The current Tango prototype is a 5” phone containing customized hardware and software designed to track the full 3D motion of the device, while simultaneously creating a map of the environment. These sensors allow the phone to make over a quarter million 3D measurements every second, updating it’s position and orientation in real-time, combining that data into a single 3D model of the space around you.
The device runs Android and includes development APIs to provide position, orientation, and depth data to standard Android applications written in Java, C/C++, as well as the Unity Game Engine. These early prototypes, algorithms and APIs are still in active development.
”What if you could capture the dimensions of your home simply by walking around with your phone before you went furniture shopping? What if directions to a new location didn’t stop at the street address?” a Google rep wrote in a blog post introducing the project.
“What if you never again found yourself lost in a new building? What if the visually-impaired could navigate unassisted in unfamiliar indoor places? Imagine playing hide-and-seek in your house with your favorite game character, or transforming the hallways into a tree-lined path.”

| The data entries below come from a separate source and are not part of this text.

Relaxed structures from a DFT study of these cases:
- trichloro(cyclopentadienyl)hafnium adsorbed on a full inhibitor layer of aniline (bound by aniline → C6H6N* + ½ H2; 5.4 per nm²) on bare Cu(111)
- the reaction [C6H6N]* + HfCpCl3 → Cl* + [C6H6N]Hf(C5H5)Cl2 (HfCpCl3 = trichloro(cyclopentadienyl)hafnium) at a full inhibitor layer of aniline (bound by aniline → C6H6N* + ½ H2; 5.4 per nm²) on bare Cu(111)
- the reaction HfCpCl3 → HfCl3* + C5H5* (HfCpCl3 = trichloro(cyclopentadienyl)hafnium) at a full inhibitor layer of aniline (bound by aniline → C6H6N* + ½ H2; 5.4 per nm²) on bare Cu(111)
- trichloro(cyclopentadienyl)hafnium adsorbed on a full inhibitor layer of aniline (bound by aniline → C6H6N* + ½ H2; 5.4 per nm²), less one molecule per cell, on bare Cu(111)
- the reaction HfCpCl3 → Hf(C5H5)Cl2* + Cl* (HfCpCl3 = trichloro(cyclopentadienyl)hafnium) at a full inhibitor layer of aniline (bound by aniline → C6H6N* + ½ H2; 5.4 per nm²), less one molecule per cell, on bare Cu(111)
- the reaction HfCpCl3 → HfCl3* + C5H5* (HfCpCl3 = trichloro(cyclopentadienyl)hafnium) at a full inhibitor layer of aniline (bound by aniline → C6H6N* + ½ H2; 5.4 per nm²), less one molecule per cell, on bare Cu(111)
- the reaction [C6H6N]* + HfCpCl3 → Cl* + [C6H6N]Hf(C5H5)Cl2 (HfCpCl3 = trichloro(cyclopentadienyl)hafnium) at a full inhibitor layer of aniline (bound by aniline → C6H6N* + ½ H2; 5.4 per nm²), less one molecule per cell, on bare Cu(111)

They can include metastable forms and reference structures, such as a clean host or a free molecule. Learned potentials proposed many of the starting structures, and made any amorphous part.

A slab (C47Cl3Cu108H47HfN7), relaxed in r2SCAN+rVV10 with the first 54 atoms held:
213
Lattice="13.0813 0 0 -6.5407 11.3288 0 0 0 30" pbc="T T F"
Cu 2.907 0 6
Cu 7.267 0 6
Cu 11.628 0 6
Cu 0.727 1.259 6
Cu 5.087 1.259 6
Cu 9.448 1.259 6
Cu -1.454 2.518 6
Cu 2.907 2.518 6
Cu 7.267 2.518 6
Cu 0.727 3.776 6
Cu 5.087 3.776 6
Cu 9.448 3.776 6
Cu -1.454 5.035 6
Cu 2.907 5.035 6
Cu 7.267 5.035 6
Cu -3.634 6.294 6
Cu 0.727 6.294 6
Cu 5.087 6.294 6
Cu -1.454 7.553 6
Cu 2.907 7.553 6
Cu 7.267 7.553 6
Cu -3.634 8.811 6
Cu 0.727 8.811 6
Cu 5.087 8.811 6
Cu -5.814 10.07 6
Cu -1.453 10.07 6
Cu 2.907 10.07 6
Cu 1.454 0 8.056
Cu 5.814 0 8.056
Cu 10.174 0 8.056
Cu -0.727 1.259 8.056
Cu 3.634 1.259 8.056
Cu 7.994 1.259 8.056
Cu 1.454 2.518 8.056
Cu 5.814 2.518 8.056
Cu 10.174 2.518 8.056
Cu -0.727 3.776 8.056
Cu 3.634 3.776 8.056
Cu 7.994 3.776 8.056
Cu -2.907 5.035 8.056
Cu 1.454 5.035 8.056
Cu 5.814 5.035 8.056
Cu -0.727 6.294 8.056
Cu 3.634 6.294 8.056
Cu 7.994 6.294 8.056
Cu -2.907 7.553 8.056
Cu 1.454 7.553 8.056
Cu 5.814 7.553 8.056
Cu -5.087 8.811 8.056
Cu -0.727 8.811 8.056
Cu 3.634 8.811 8.056
Cu -2.907 10.07 8.056
Cu 1.454 10.07 8.056
Cu 5.814 10.07 8.056
Cu 8.678 0.015 10.094
Cu 6.539 1.208 10.103
Cu 10.888 1.244 10.082
Cu 2.19 1.28 10.135
Cu -0.004 2.472 10.108
Cu 4.357 2.502 10.093
Cu 8.72 2.517 10.093
Cu 6.494 3.75 10.115
Cu 10.88 3.731 10.114
Cu 2.19 3.775 10.105
Cu -0.004 5.037 10.111
Cu 4.324 5.001 10.145
Cu 8.71 4.997 10.075
Cu -2.188 6.244 10.08
Cu 2.185 6.31 10.127
Cu 6.536 6.27 10.056
Cu 0.025 7.536 10.145
Cu 4.357 7.537 10.081
Cu -4.349 7.551 10.104
Cu -2.19 8.778 10.08
Cu 2.156 8.797 10.087
Cu 6.513 8.784 10.105
Cu -4.341 10.048 10.119
Cu -0.042 10.038 10.142
Cu 4.361 10.041 10.062
Cu -6.516 11.325 10.092
Cu -2.22 11.293 10.123
Cu 0.74 3.725 12.045
Cu -1.453 7.451 12.047
Cu 2.9 10.16 11.99
Cu 5.101 11.29 12.044
Cu 5.09 1.196 12.06
Cu 9.447 1.263 12.145
Cu -1.408 2.439 12.139
Cu 7.24 2.456 12.078
Cu -1.472 4.948 12.142
Cu 7.23 5.017 12.087
Cu 9.415 6.24 12.079
Cu 5.123 6.26 12.06
Cu 7.269 7.492 12.091
Cu 3.006 7.661 12.134
Cu 7.258 9.997 12.063
Cu 2.846 0.046 12.188
Cu 0.737 1.207 12.241
Cu 2.994 2.608 12.187
Cu 9.342 3.78 12.175
Cu 2.848 5.147 12.195
Cu -3.662 8.698 12.245
Cu 0.761 8.777 12.206
Cu 5.134 8.809 12.221
Cu -1.593 9.988 12.157
Cu 5.141 3.744 12.285
Cu 0.7 6.267 12.26
Cu 0.663 11.269 12.277
N 3.902 8.574 13.79
N 0.456 9.974 13.821
N 1.854 0.715 13.862
N 4.006 3.321 13.885
N 1.908 5.948 13.863
N -2.695 9.344 13.865
H 3.415 9.44 14.028
H -0.465 9.574 14.003
H 3.539 4.19 14.138
H -1.746 6.823 14.094
H 2.335 6.853 14.057
H 7.287 9.556 14.073
H 2.336 1.559 14.166
C -1.509 2.665 14.244
C -1.775 4.071 14.196
H 5.158 6.212 14.181
H -3.111 10.225 14.158
H 5.332 0.966 14.264
C 10.332 1.986 14.274
C 9.286 2.969 14.288
C 9.889 4.255 14.251
H 0.939 3.515 14.383
H -1.039 4.826 14.432
H 10.239 0.941 14.527
H -0.571 2.195 14.502
H 8.246 2.792 14.532
H 9.38 5.168 14.537
H 8.246 0.778 14.578
C 1.476 0.033 15.03
C -1.87 7.345 15.047
C 4.33 8.034 15.008
C -2.39 8.645 15.04
C -5.625 10.08 15.02
C 4.362 2.713 15.099
C 1.589 5.414 15.117
C 4.944 6.782 15.09
C 1.012 10.19 15.096
C 5.022 1.481 15.177
C 1.06 4.132 15.273
C 8.197 0.06 15.384
H 0.294 8.355 15.948
H 6.797 8.395 16.145
C 0.804 9.287 16.145
H -1.119 5.708 16.22
C -1.523 6.711 16.232
H 2.274 7.143 16.195
C 4.114 8.739 16.202
C 7.175 9.408 16.196
H 3.68 9.731 16.156
C 1.724 0.617 16.282
H 2.208 1.584 16.323
C 4.014 3.338 16.311
H 3.516 4.296 16.288
H 5.756 5.269 16.335
C 1.827 6.164 16.281
C 5.285 6.239 16.315
C -2.587 9.263 16.287
H -3.011 10.257 16.319
C 5.286 0.893 16.407
N 8.372 6.05 16.361
H 8.785 6.983 16.373
H -0.76 11.263 16.444
C 0.696 3.658 16.524
H 0.241 2.681 16.613
C 8.625 0.368 16.668
H 9.113 1.317 16.858
H 7.491 3.633 16.936
C 4.435 8.181 17.428
C 1.208 9.601 17.434
C -5.694 10.016 17.429
C 4.28 2.746 17.534
C 1.511 5.667 17.533
C 5.015 6.919 17.498
C -1.68 7.355 17.453
C -2.227 8.634 17.466
C -5.15 11.294 17.461
C 4.91 1.509 17.595
C 8.134 5.636 17.554
Cl 10.675 3.392 17.65
C 0.92 4.415 17.667
C 1.852 10.805 17.709
C 7.578 4.301 17.786
H 1.016 8.889 18.229
H 4.236 8.748 18.331
H 7.139 9.491 18.344
H 1.588 0.459 18.407
H 3.974 3.263 18.438
H 1.721 6.274 18.407
H -1.378 6.863 18.37
H -2.371 9.163 18.404
H 5.106 1.019 18.543
H 5.261 6.472 18.455
H 0.636 4.033 18.64
H -4.088 7.261 18.735
H 2.166 11.049 18.717
C 8.421 6.344 18.801
C 7.054 3.921 19.007
H 6.601 2.941 19.095
Hf 9.507 4.084 19.534
C 7.879 5.959 20.019
C 7.221 4.72 20.169
Cl 9.232 2.101 20.731
Cl -2.025 5.257 20.831
H 8.064 6.571 20.896
H 6.827 4.402 21.123

A slab (C36ClCu108H36N6), relaxed in r2SCAN+rVV10 with the first 54 atoms held:
187
Lattice="13.0813 0 0 -6.5407 11.3288 0 0 0 30" pbc="T T F"
Cu 2.907 0 6
Cu 7.267 0 6
Cu 11.628 0 6
Cu 0.727 1.259 6
Cu 5.087 1.259 6
Cu 9.448 1.259 6
Cu -1.454 2.518 6
Cu 2.907 2.518 6
Cu 7.267 2.518 6
Cu 0.727 3.776 6
Cu 5.087 3.776 6
Cu 9.448 3.776 6
Cu -1.454 5.035 6
Cu 2.907 5.035 6
Cu 7.267 5.035 6
Cu -3.634 6.294 6
Cu 0.727 6.294 6
Cu 5.087 6.294 6
Cu -1.454 7.553 6
Cu 2.907 7.553 6
Cu 7.267 7.553 6
Cu -3.634 8.811 6
Cu 0.727 8.811 6
Cu 5.087 8.811 6
Cu -5.814 10.07 6
Cu -1.453 10.07 6
Cu 2.907 10.07 6
Cu 1.454 0 8.056
Cu 5.814 0 8.056
Cu 10.174 0 8.056
Cu -0.727 1.259 8.056
Cu 3.634 1.259 8.056
Cu 7.994 1.259 8.056
Cu 1.454 2.518 8.056
Cu 5.814 2.518 8.056
Cu 10.174 2.518 8.056
Cu -0.727 3.776 8.056
Cu 3.634 3.776 8.056
Cu 7.994 3.776 8.056
Cu -2.907 5.035 8.056
Cu 1.454 5.035 8.056
Cu 5.814 5.035 8.056
Cu -0.727 6.294 8.056
Cu 3.634 6.294 8.056
Cu 7.994 6.294 8.056
Cu -2.907 7.553 8.056
Cu 1.454 7.553 8.056
Cu 5.814 7.553 8.056
Cu -5.087 8.811 8.056
Cu -0.727 8.811 8.056
Cu 3.634 8.811 8.056
Cu -2.907 10.07 8.056
Cu 1.454 10.07 8.056
Cu 5.814 10.07 8.056
Cu 8.708 0.006 10.076
Cu 6.525 1.236 10.071
Cu 10.885 1.236 10.088
Cu 2.189 1.271 10.144
Cu -0.014 2.468 10.126
Cu 4.355 2.497 10.096
Cu 8.716 2.51 10.09
Cu 10.891 3.739 10.083
Cu 2.188 3.765 10.101
Cu 6.494 3.761 10.119
Cu 0.013 5.034 10.079
Cu 4.322 5.001 10.142
Cu 8.726 4.999 10.093
Cu -2.189 6.279 10.059
Cu 2.187 6.308 10.131
Cu 6.54 6.274 10.058
Cu 0.022 7.537 10.145
Cu 4.35 7.538 10.096
Cu -4.345 7.571 10.104
Cu -2.187 8.802 10.111
Cu 2.153 8.79 10.12
Cu 6.509 8.785 10.113
Cu 4.365 10.03 10.083
Cu -4.352 10.063 10.119
Cu -6.524 11.323 10.096
Cu -0.036 10.024 10.165
Cu -2.211 11.282 10.162
Cu 0.706 3.721 12.046
Cu -1.464 5.005 12.041
Cu 2.9 10.141 12.022
Cu 7.255 0.006 12.096
Cu 5.118 1.188 12.079
Cu 9.422 1.245 12.148
Cu 7.253 2.495 12.085
Cu 11.639 2.482 12.141
Cu 7.281 5.007 12.097
Cu 5.134 6.242 12.052
Cu 9.433 6.257 12.089
Cu -1.455 7.471 12.052
Cu 7.293 7.501 12.084
Cu 7.245 10.002 12.074
Cu 5.091 11.291 12.066
Cu 2.844 0.048 12.208
Cu 2.99 2.583 12.172
Cu 9.421 3.794 12.172
Cu 2.834 5.111 12.184
Cu 0.692 6.258 12.215
Cu 3.001 7.62 12.189
Cu -3.639 8.766 12.227
Cu 0.697 1.211 12.254
Cu 5.141 3.751 12.276
Cu 0.767 8.839 12.273
Cu 5.125 8.796 12.26
Cu -1.453 9.988 12.328
N 3.959 3.31 13.835
N 1.772 5.755 13.838
N 1.818 0.743 13.852
H -2.101 6.76 13.939
N 4.048 8.302 13.861
N -2.693 9.409 13.859
Cl 10.191 2.525 14.031
H 0.311 3.452 14.011
H 5.732 6.17 13.981
H 5.38 1.003 14.133
H 3.475 4.165 14.109
H 2.223 6.615 14.149
H 7.299 9.565 14.089
H 2.133 11.012 14.129
H 2.259 1.61 14.154
N 0.682 8.743 14.16
H 3.503 9.097 14.192
H -3.063 10.298 14.191
H 0.115 7.961 14.477
C 5.364 6.531 14.948
C -2.211 7.241 14.92
C 1.431 0.073 15.027
C 4.359 2.691 15.032
C 0.5 3.967 14.96
C 1.238 5.154 14.988
C 4.507 7.635 15.007
C -2.519 8.604 14.996
C -5.654 10.115 15.028
C 5.074 1.492 15.065
C 1.865 10.645 15.124
C 1.071 9.485 15.237
H -1.859 5.398 15.944
H -0.588 2.486 16.047
H 6.501 5.058 15.997
H 9.458 0.891 16.108
C -0.019 3.405 16.117
C 5.829 5.904 16.092
C -2.095 6.45 16.052
C 8.847 0.007 16.243
C 1.441 5.755 16.241
H 6.759 8.447 16.177
C 7.116 9.466 16.21
C 1.64 0.69 16.27
C 5.433 0.901 16.265
H 2.084 1.676 16.302
C 4.021 3.284 16.259
H 3.466 4.214 16.264
H 2.02 6.67 16.298
C 4.126 8.086 16.283
C -2.699 9.151 16.276
H -0.557 11.299 16.255
H 3.491 8.958 16.372
H -2.946 10.201 16.373
C 0.714 9.082 16.548
H 0.08 8.211 16.669
C 5.437 6.356 17.349
C -2.289 7.007 17.312
C 0.197 4.009 17.351
C 0.931 5.19 17.399
C 4.581 7.45 17.429
C -2.593 8.361 17.409
C -5.786 10.102 17.434
C 1.29 0.055 17.453
C 5.09 1.496 17.475
C 4.386 2.695 17.46
C 1.969 10.905 17.522
C 1.161 9.775 17.657
H 5.798 5.866 18.244
H -2.206 6.39 18.199
H -0.202 3.566 18.255
H 1.109 5.686 18.348
H 8.858 0.116 18.393
H 1.46 0.568 18.393
H 5.377 1.03 18.41
H 4.109 3.183 18.389
H 4.27 7.831 18.395
H -2.755 8.817 18.38
H 7.044 9.588 18.354
H 0.867 9.432 18.644

A molecule (C11Cl2H11HfN), relaxed in r2SCAN+rVV10:
26
C11Cl2H11HfN
N 0.997 -0.86 -0.737
C 1.51 -0.271 0.414
C 2.171 -1.023 1.394
C 2.651 -0.416 2.545
C 2.48 0.949 2.75
C 1.837 1.705 1.776
C 1.365 1.108 0.617
H 1.39 -1.786 -0.884
H 2.297 -2.09 1.248
H 3.159 -1.016 3.29
H 2.854 1.419 3.65
H 1.718 2.773 1.911
H 0.913 1.711 -0.164
Hf -0.584 -0.494 -1.963
C -1.862 -0.146 0.132
C -2.012 1.036 -0.628
C -2.762 0.721 -1.79
C -3.072 -0.655 -1.747
C -2.508 -1.195 -0.565
H -1.317 -0.236 1.06
H -1.612 2.007 -0.38
H -3.019 1.409 -2.58
H -3.607 -1.211 -2.502
H -2.547 -2.23 -0.261
Cl -0.601 -2.467 -3.228
Cl 0.159 1.252 -3.357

Google says it is currently looking for professional developers with dreams of creating more than a touch-screen app, as the devices were built with the unique ability to sense 3D motion and geometry.
“We want partners who will push the technology forward and build great user experiences on top of this platform. Currently, we have 200 prototype dev kits,” the rep added.
Google has allocated some of these devices for projects in the areas of indoor navigation/mapping, single/multiplayer games that use physical space and new algorithms for processing sensor data. The company has also set aside units for applications it hasn’t thought of yet and is currently soliciting ideas for future development.